Stephanie J. Block looked dazzling in a glittery dress on Monday night, but that's not what she wears 8 shows a week at Studio 54, where she's playing the title role in Broadway's "The Mystery of Edwin Drood." Block has also appeared in "Wicked," "Anything Goes," "The Boy from Oz," "The Pirate Queen," and "9 to 5."

You’re playing the title role in “The Mystery of Edwin Drood” right now. How did you get ready for a britches role?
Stephanie Block:
It was thrilling, actually. It’s so super fun. I knew what I was stepping into – I’d done a little homework of course beforehand, and was able to speak with Rupert Holmes, who wrote the entire musical. He said of course you’re going to play a man, but it’s like Mary Martin or Cathy Rigby playing Peter Pan—we absolutely know it’s a woman playing a man’s role, so it’s not going be any big reveal at the end. [The audience] just knows right away, and they go along with the whole idea of it and fall in love with you throughout, because you’re in slacks. So I found great comfort in that.

As we’ve been running a little longer, I found that my walk has changed a bit, and I am becoming much more of a boy, which is so fun. And all the female counterparts and other costars are complaining about their bad back with the corsets and the bustles, and I get to wear slacks and flat shoes. I’m the luckiest!

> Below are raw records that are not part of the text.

bare Ru(0001) versus methylated amorphous SiO2 (a model of SiOCH), with 2.8 Si-CH3 and 1.4 OH per nm², initial uptake of tricarbonyl(2,3-dimethylbutadiene)ruthenium with no inhibitor, precursor at 10 Pa | transition-state theory on r2SCAN+rVV10 (no better than guessing on published processes) (remark: this method missed its lab check on sticking probabilities; first steps on ideal surfaces, not a film's selectivity; one patch of a glass that a learned potential made; the slab may have a lower form; this approach missed its lab check on selectivity; uptake on Ru(0001) may be too high; uptake on SiOCH may be too low) | log10 of the ratio of the uptake rate on Ru(0001) to that on SiOCH at 150 °C 13.3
First-principles data

## orthorhombic SnGeO₄ [Pnc2, #30], (001) biaxial strain, ε = +1.5%
revTPSS results
computed smallest direct gap: 1.324 eV

## zinc-blende CdSe
PET-OMAD-S+D3(BJ) (machine-learned potential) results
volume: 27.3 Å³/atom
expt.: CdSe (P63mc): volume 28.05 Å³/atom (diffraction)

## Zr2Ag [Cmmm]
EAM (force field) results
volume: 21.4 Å³/atom
expt.: Zr2Ag (I4/mmm): volume 21.08 Å³/atom (diffraction)

## monoclinic AlGaNP [Pc, #7]
PET-MAD-S 1.6 (machine-learned potential) results
volume: 15.2 Å³/atom

## monoclinic KNaH₂S₂ [Pm, #6], (001) biaxial strain, ε = -0.5%
r2SCAN meta-GGA results
energy relative to the unstrained cell: 0.111 meV/atom
mean in-plane stress, positive in tension: -0.182 GPa

## rhombohedral NaLiTaNbO₆ [R3, #146], (112̄0) biaxial strain, ε = -3%
revPBE results
energy relative to the unstrained cell: 15.09 meV/atom
mean in-plane stress, positive in tension: -7.206 GPa

## cubic Ba₂SnTiO₆ [Fm3̄m, #225]
DFT (PBE) results
formation energy: -2.62 eV/atom

## trigonal NiZnSn₂ [P3̄m1, #164], under 5 GPa pressure
DFT (PBEsol) results
density of states within about 0.2 eV of the Fermi level: 0.358 states/eV per atom
mean Fermi velocity: 9.353 10⁵ m/s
We ran GLLB-SC on scandium indium oxide (ScIn3O6) [R3, rhombohedral] (-1.5% biaxial strain in the (0001) plane) and found that its computed electronic band gap is 4.38 eV.
When hafnium platinum germanide (HfPtGe2) [Pmn2_1, orthorhombic] (-2% biaxial strain in the (001) plane) is calculated with DFT (r2SCAN), the a-axis lattice constant is 3.728 Å, the lattice parameter b is 5.685 Å, the lattice constant c is 6.603 Å, the ρ is 12.31 g cm⁻³, the mean nearest-neighbour (NN) spacing is 2.618 Å and the shortest Ge–neighbor distance in the first coordination shell is 2.594 Å.
When a two-dimensional structure of titanium tin tantalum sulfide (TiSnTaS6) is calculated with SCAN, the computed electronic band gap is 0.00 eV.
We ran DFT (PBEsol) on beryllium mercury zinc telluride (BeHgZn2Te4) [Pm, monoclinic] (+4.5% biaxial strain in the (001) plane) and found that its a-axis lattice constant is 7.364 Å, its lattice parameter b is 4.460 Å, its lattice constant c is 7.181 Å, its ρ is 5.991 g cm⁻³, its mean nearest-neighbour (NN) spacing is 2.597 Å and its shortest Hg–neighbor distance in the first coordination shell is 2.798 Å.
When Ga6NAs5 [P3m1, trigonal] is calculated with GFN1-xTB (tight binding), the lowest Γ-point phonon frequency excluding acoustic modes (imaginary reported as negative) is 30.53 cm^-1.
We ran LAK on InGa2AlAs4 [Cm] (remark: doubtful: it includes the strain energy of another functional's geometry) and found that its ΔE_f is -0.44 eV/atom.
When TiCr3Al2C2 [P3m1] is calculated with AM05, the DOS within ~0.2 eV of E_F is 0.586 states/eV per atom.
We ran r2SCAN+rVV10 on WRe3STe7 [Pm, monoclinic] and found that its ΔE_f is -0.07 eV/atom.
We ran PET-OMat-S (machine-learned potential) on Ga4Al4N7As [Pm] and found that its polycrystalline shear modulus in the Voigt-Reuss-Hill approximation is 91.07 GPa and its Hill Young's modulus E_H is 227.2 GPa.
When copper zinc selenide (CuZnSe2) [R3m, rhombohedral] is calculated with PET-OMat-S (machine-learned potential), the atomic volume is 22.1 Å3/atom.
When HfSn2SiO8 [Cmmm, orthorhombic] is calculated with DFT (PBEsol), the ΔE_f is -2.41 eV/atom.
When ordered Mg0.5Zn0.5Se [Cm, monoclinic] (+2.4% uniaxial strain along [001]) is calculated with DFT (PBEsol), the largest Mg–ligand distance in the first coordination shell is 2.607 Å and the mean lateral strain ε_lat is -0.805 %.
Computed values

[HSEsol] GaBi₂SbS₆, 2D slab (remark: doubtful): electron affinity (EA) = 4.9 eV
[DFT-PBEsol] Sn₂CuAu, thin film exposing the (101̄0) face, approx. thickness 7 Å, In instead of the outermost Sn: E_vac − EF = 4.0 eV
[DFT-r2SCAN] PtNiAl2 (I4/mmm), (100) surface, 6.2 Å film: E_vac − EF = 4.9 eV
[DFT-r2SCAN] AuW (Pm3̄m) (remark: doubtful): ρ_calc = 19.05 g cm⁻³
[MACE-MPA-0 (machine-learned potential)] SnGe₂SeTe₂ (P3m1): G_VRH = 13.59 GPa, Hill Young's modulus EH = 35.45 GPa, elastic stiffness coefficient c11 = 66.76 GPa, elastic stiffness coefficient c12 = 21.10 GPa, elastic stiffness coefficient c13 = 22.55 GPa, elastic stiffness coefficient c33 = 29.21 GPa
[DFT (LDA)] TiNb (Cmmm), (100) surface, 8.1 Å slab: calculated band-gap energy = 0.0 eV
[PBEsol+D3(BJ)] ordered InSe₀.₅S₀.₅, 2D slab (remark: doubtful): E_vac − E_VBM = 6.1 eV
[DFT-r2SCAN] iron monoboride (Pnma): magnetic moment per atom = 0.9 μ_B/atom; vs lab value: saturation moment per atom 0.56 μB (extrapolated to 0 K)
[MACE-MPA-0 (machine-learned potential)] Zr₂HfN₃ (P2₁/m) (remark: without LO-TO splitting): maximum zone-center phonon frequency (no LO-TO splitting) = 482 cm⁻¹
[HSE06@PBE] ordered ZnSe₀.₅Te₀.₅ (P3m1): calculated smallest valence-to-conduction band gap at the same k-point = 1.230 eV; vs lab value: ZnSe0.5Te0.5 (alloy, F-43m): band gap 2.3 eV
[PET-OMat-S (machine-learned potential)] ordered GaSb₀.₅As₀.₅ (Pmm2), V(Ga) (q = 0) (next to 1 As and 3 Sb), 24-atom simulation cell, with respect to the elemental phases: E_form = 2.0 eV
[MACE-MPA-0 (machine-learned potential)] ordered Hf₀.₅Zr₀.₅GeO₄ (Cm): G_VRH = 25.41 GPa, Hill Young's modulus EH = 71.73 GPa, largest normal-mode wavenumber at the simulation cell's Brillouin-zone center = 853.5 cm⁻¹, enthalpy of mixing ΔH_mix from the C2/m end members ZrGeO₄ and HfGeO₄ = 0.603 meV per atom, VRH Poisson's ratio = 0.411, polycrystalline longitudinal elastic wave velocity vl = 5.464 km s⁻¹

What was the experience of playing Elphaba in "Wicked" like?
Block:
It was wonderful, but long. I started back in February of 2000 when Stephen Schwartz and Winnie Holzman were creating it out in Los Angeles. When it transferred here to New York, they asked me to be Idina (Menzel)’s understudy. I did get to play the role one time out of town in San Francisco, in our out-of-town try out. It was thrilling because after two years of working on the project, it really just felt like I was able to cross the finish line, to be in the costume, to hear the orchestra, the lights.

Since then I did the tour for a year and I did Broadway for almost a year, so "Wicked" was a part of my life for eight years on and off. I think Elphaba will always be in my skin and in my blood. I love her. I’m probably getting a little too long in the tooth to play her ever again, but I’m telling you, if they picked up the phone and said we need you to play the role in two days, I think I could pop in. She’s just in me.

Do you have a favorite song from the show?
Block:
“I’m Not That Girl,” believe it or not. It’s not the showiest one, it’s not the anthem of the musical, but to me, it speaks exactly to what Elphaba’s heart is, and I think it really touches a lot of audience members that listen to those lyrics [and] can connect with everything she’s saying. The sentiment of that song is really universal.

Do you have an audition horror story?
Block:
This goes back to when I was living in California. I was auditioning for “Gypsy” for Louise, and it was my birthday the night before, and I stayed out a little too long. So as I’m trying to hit the high notes for “Little Lamb,” nothing came out. So I would just sing “Little ---- ,“ “Little ----“ for every verse. Every time I had to go up to that top note, nothing came out. Needless to say, I did not book the job. That’ll teach you – you better stay home the night before your audition, and warm up, and be ready!

Do you have any other advice?
Block:
My best advice to all actors and performers out there is that I think we have a tendency to give the people behind the table - whether that be the director, the producer, the casting agent - what we think they want. And when we continue to do that, we continually morph, and we lose who we are. So I say, "Walk into the room, be who you are." Of course take direction. Of course apply what the characteristics of that role are to you. But stop morphing and second guessing what you think they want, because you will lose your footing, and you won’t book a damn job.